David Noble, group CEO at CIPS, said, “The residential sector raced ahead this month, with the fastest pace of growth since January 2016. Strong pipelines of new work were reported across all sub-sectors, and construction firms showed improved confidence after the impacts of uncertainty around the EU referendum.
He said that with prices rising at such a strong rate, firms had increased their stock buying not only to fulfil new orders, but also to counteract expected price increases throughout the year, as inflationary pressures were set to continue and the weakness of the pound persisted.
“Stock levels at suppliers were also under pressure, as vendor performance deteriorated to the greatest extent since June 2015,” he said.
“In the short term at least, the sector looks set to enjoy these improved demand conditions for the coming months, which is positive news after many months of instability.”
KPMG’s Threlfall said that apart from the UK seeing a divided construction market, 2017 would also see significant regional variation.
“The West Midlands will benefit from the HS2 (High Speed Rail 2) effect which has already seen an uptick in investment into the region, while worries over Brexit will continue gently to deflate the London housing bubble.”
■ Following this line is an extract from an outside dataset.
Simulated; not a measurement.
{"formula": "V4S9Br4", "space_group": "P4/nmm", "property": "lattice thermal conductivity", "of": {"temperature_K": 300}, "method": {"name": "the phonons' Boltzmann equation with three-phonon, four-phonon and isotope scattering but none by spins, and wave-like tunnelling between branches, on forces from r²SCAN+rVV10", "program": "The DFT code, phono3py 4.13 and FourPhonon 1.3, with our own scripts for the force constants", "known_error": "In our test of r²SCAN+rVV10 near 300 K on 14 crystals of layers or chains, and none of molecules, it was typically a factor of 1.4 from the measured value, and mostly too high. None of those was a metal or a magnet, or held hydrogen."}, "notes": ["The crystal is taken as perfectly ordered, and any mixing of its elements on one kind of site, as in a solid solution, would usually lower the conductivity, and greatly if their masses differ widely.", "The conductivity is a mean over directions, for the perfect lattice as it is at 0 K, whether or not that survives to this temperature.", "The force constants were fitted to the forces in 44 randomly displaced supercells, with Born charges found by perturbation theory with PBEsol+U, on the crystal as relaxed in that, with a U of 2.4 eV on V.", "Across weak bonds the value is the least sure: in three layered crystals, other random supercells moved it by 11 to 24%, and the ratio of the best direction to the worst by up to 37%.", "The strongest bonds set the cubic forces' share, which says little of a loosely held atom.", "The carriers' medians are weighted by the heat that each mode carries, and that of the free path needn't be the product of the other two. These medians follow whichever modes still carry the heat, so more scattering can raise them.", "The carriers' speed along a direction is only its part that way, and the figures that name no direction are of the mean.", "Branches are counted from the lowest at each wavevector.", "The phonons' mesh has 175 wavevectors, and a listed mode's share of the heat is that of all its equivalent wavevectors together. The modes nearest Γ also stand for the longer waves that the mesh misses, so their shares, and those of the lowest frequencies, depend on the mesh.", "Tunnelling between branches is in the conductivity, and is left out of the shares of the heat and of the medians.", "An element's sites are numbered in the order in which the structure lists them.", "The heat capacity and the diffusivity too are the vibrations' alone.", "Wavevectors q are in the reciprocal axes of the conventional cell.", "The remaining notes are on the crystal's structure and ground state.", "Without a U, the gap in r²SCAN+rVV10 of a compound with moments on an open d shell can be several times too narrow.", "r²SCAN+rVV10 can choose the wrong magnetic order, or give one to a crystal that really has none."], "caution": "The crystal's structure or ground state is in some doubt; see the notes after the results.", "structure": {"origin_choice": 2, "cell": {"a": 10.92, "c": 7.021}, "sites": [["V", "8j", 0.1111, 0.1111, 0.1252], ["S", "2c", 0.25, 0.25, 0.9777], ["S", "8i", 0.25, 0.0354, 0.3588], ["S", "8i", 0.25, 0.5578, 0.1094], ["Br", "8j", 0.0519, 0.0519, 0.7768]], "relaxed_in": "r²SCAN+rVV10", "starting_structure": "a calculated one from the Materials Project"}, "values": {"conductivity_W_per_m_K": 1.7, "conductivity_by_axis_W_per_m_K": {"a": 2.2, "b": 2.2, "c": 0.61}, "isotopically_pure_conductivity_W_per_m_K": 1.7, "conductivity_in_100_nm_grains_W_per_m_K": 1.2, "conductivity_by_axis_within_one_100_nm_grain_W_per_m_K": {"a": 1.6, "b": 1.6, "c": 0.46}, "frequency_below_which_heat_is_carried_in_100_nm_grains_cm-1": {"50%": 41, "90%": 104}, "percent_of_heat_by_the_lowest_three_branches_in_100_nm_grains": 51, "lattice_thermal_diffusivity_mm2_per_s": 1.1, "isochoric_heat_capacity_MJ_per_m3_K": 1.48, "heat_carriers": {"median_free_path_nm": 25, "median_speed_km_per_s": 1.7, "median_lifetime_ps": 14, "percent_of_heat_capacity_that_carries_half_the_heat": 1.2}, "heat_carriers_along_the_best_direction": {"median_speed_km_per_s": 1.4, "median_lifetime_ps": 14, "percent_of_heat_capacity_that_carries_half_the_heat": 0.8}, "heat_carriers_along_the_worst_direction": {"median_speed_km_per_s": 1.1, "median_lifetime_ps": 18, "percent_of_heat_capacity_that_carries_half_the_heat": 0.19}, "frequency_below_which_heat_is_carried_cm-1": {"50%": 32, "90%": 97}, "percent_of_heat_by_frequency_cm-1": {"0 to 20": 33, "20 to 40": 27, "40 to 60": 14, "60 to 80": 13, "80 to 100": 5, "100 to 120": 4, "over 120": 4}, "percent_of_heat_by_branch": {"1": 20, "2": 21, "3": 20, "4": 2, "5": 5, "6": 2, "7 to 102": 30}, "modes_that_carry_the_most_heat": [{"branch": 3, "at": "q = (1/5, 0, 0)", "equivalent_wavevectors": 4, "frequency_cm-1": 19, "speed_km_per_s": 2.8, "lifetime_ps": 66, "percent_of_heat": 7.0}, {"branch": 2, "at": "q = (1/5, 0, 1/7)", "equivalent_wavevectors": 8, "frequency_cm-1": 20, "speed_km_per_s": 2.6, "lifetime_ps": 35, "percent_of_heat": 6.0}, {"branch": 2, "at": "q = (1/5, 0, 0)", "equivalent_wavevectors": 4, "frequency_cm-1": 18, "speed_km_per_s": 2.5, "lifetime_ps": 39, "percent_of_heat": 3.5}, {"branch": 1, "at": "q = (1/5, 0, 1/7)", "equivalent_wavevectors": 8, "frequency_cm-1": 15, "speed_km_per_s": 1.5, "lifetime_ps": 49, "percent_of_heat": 2.9}, {"branch": 2, "at": "q = (1/5, 1/5, 0)", "equivalent_wavevectors": 4, "frequency_cm-1": 17, "speed_km_per_s": 2.0, "lifetime_ps": 52, "percent_of_heat": 2.6}, {"branch": 3, "at": "q = (1/5, 1/5, 1/7)", "equivalent_wavevectors": 8, "frequency_cm-1": 33, "speed_km_per_s": 2.7, "lifetime_ps": 15, "percent_of_heat": 2.4}, {"branch": 1, "at": "q = (2/5, 1/5, 3/7)", "equivalent_wavevectors": 16, "frequency_cm-1": 25, "speed_km_per_s": 2.0, "lifetime_ps": 18, "percent_of_heat": 2.4}, {"branch": 1, "at": "q = (1/5, 1/5, 1/7)", "equivalent_wavevectors": 8, "frequency_cm-1": 17, "speed_km_per_s": 1.7, "lifetime_ps": 31, "percent_of_heat": 2.0}], "heat_capacity_weighted_anharmonic_linewidth_percent_of_frequency": 1.4, "cubic_forces_at_classical_thermal_displacements_percent_of_harmonic": 17, "four_phonon_percent_of_heat_carrying_phonons_scattering": 6, "tunnelling_percent_of_conductivity": 9}, "ground_state": {"method": "r²SCAN+rVV10", "program": "dft", "energy_above_hull_meV_per_atom": 0, "magnetic_order": "antiferromagnetic"}, "notes_on_the_results": {"notes": ["The forces are those of the antiferromagnetic state that was calculated, at 0 K. Its spins then have less symmetry than the crystal, so the fit averages the force constants over their domains, and misses the harmonic forces by 4.0%. Heat that the spins carry is left out, and so is their scattering of phonons. That scattering would lower the lattice's part, above all where the spins are disordered. In our test at 300 K, MnF₂, MnO and MnTe, and NiO and Fe₂O₃ with a U, came out at 0.7 to 1.4 times their measured conductivities, but Cr₂O₃ at 3.4 times.", "The conductivity would be 6% higher without four-phonon scattering, and 1% lower in the relaxation-time approximation.", "Our own correction for the longest sound waves, which phono3py's mesh samples poorly, gives 12% of the conductivity.", "The grains' walls are taken to scatter every phonon. The conductivity in grains includes 0.14 W/(m K) of tunnelling, which was calculated again with the walls' scattering added to the modes' widths. The values by axis within one grain include tunnelling.", "Tunnelling isn't calculated again for the mean values without four-phonon scattering and with one isotope of each element, but is held at 0.16 W/(m K).", "By the fitted force constants, the lowest optical mode at Γ is 32 cm⁻¹, moving the atoms mostly perpendicular to c, with 67% of its kinetic energy on Br, 22% on S (14% on S3) and 11% on V; and the lowest mode of the waves that double the cell, at Z, is 17 cm⁻¹, moving the atoms mostly perpendicular to c, with 37% of its kinetic energy on S (17% on S2 and 16% on S3), 37% on Br and 26% on V. Under 40 cm⁻¹ the fit can be off by tens of cm⁻¹, and can hide a weak instability. A mode can be low because its atoms are heavy, so these shares needn't show which atom is held most loosely.", "A separate calculation of its harmonic spectrum, by frozen waves, found no imaginary mode at its own wavevectors.", "The remaining notes are on the crystal's structure and ground state.", "In its magnetic order, a distortion shifts atoms by up to 0.03 Å, which is averaged out in the structure that is given."]}, "run_times": {"this_property": ["Drawing of randomly displaced supercells: 2 s on 4 vCPUs (AMD EPYC).", "r²SCAN+rVV10 single point, 48 runs (spin-polarised): from 27 s (102 atoms, 4 k-points) to 4.7 min (170 atoms, 2×2×2 k-mesh) on 16 vCPUs (AMD EPYC), summing to 65 min.", "PBEsol+U single point, 3 runs (34 atoms, spin-polarised): from 13 s (16 k-points) to 43 s (64 k-points) on 16 vCPUs (AMD EPYC), summing to 72 s.", "PBEsol+U search for the lowest filling of the orbitals (34 atoms, 4 k-points, spin-polarised, light settings): 49 s on 4 vCPUs (AMD EPYC).", "PBEsol+U relaxation, 2 runs (34 atoms, spin-polarised): 33 s (54 k-points, 2 steps) and 50 s (24 k-points, 8 steps) on 16 vCPUs (AMD EPYC).", "PBEsol+U single point with band energies, 3 runs (34 atoms, 54 k-points, spin-polarised): from 60 s (bands at 48 k-points) to 2.5 min (bands at 126 k-points) on 16 vCPUs (AMD EPYC), summing to 5.2 min.", "PBEsol+U DFPT permittivity and Born charges with their ground state (34 atoms, 24 k-points, further k-points of its own for the field's response, spin-polarised): 5.8 min on 16 vCPUs (AMD EPYC).", "phono3py and FourPhonon, phonon Boltzmann transport with three-phonon scattering and randomly sampled four-phonon processes, after a fit of force constants to given forces (34 atoms, 175 three-phonon q-points): 5.4 min on 16 vCPUs (AMD EPYC).", "Together these used 22 vCPU-hours."]}}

He went on, “An industry divided by demand will nonetheless be united by the common challenge of rising materials prices, already responding to the fall in the value of sterling.”
He said he remained encouraged that the new government had signalled its commitment to infrastructure by embracing what he called “the three Hs” – Heathrow Airport, HS2 and the Hinkley Point nuclear power station project – “despite strong lobbying in the summer to cancel all of them”.
He continued, “I am, therefore, bullish on UK infrastructure demand in 2017, but far less confident on the longer term. I remain concerned that as the economy weakens the government’s investments in infrastructure will become less sustainable.
“Rising inflation and the subsequent erosion of buying power will mean less government income from taxation.”
He said he expected this to result in delay to schemes like the Crossrail 2 rail line in London, the Trans-Pennine road tunnel, HS3 and other mega projects.
“Amidst all this macro-economic uncertainty,” said Threlfall, “construction industry CEOs need to keep focused on the prize of achieving competitive advantage through offering clients greater efficiency and predictability.
“While politics and economics may dictate the winners and losers of 2017, in the long run this industry will be owned by those who invest in technology and skills.”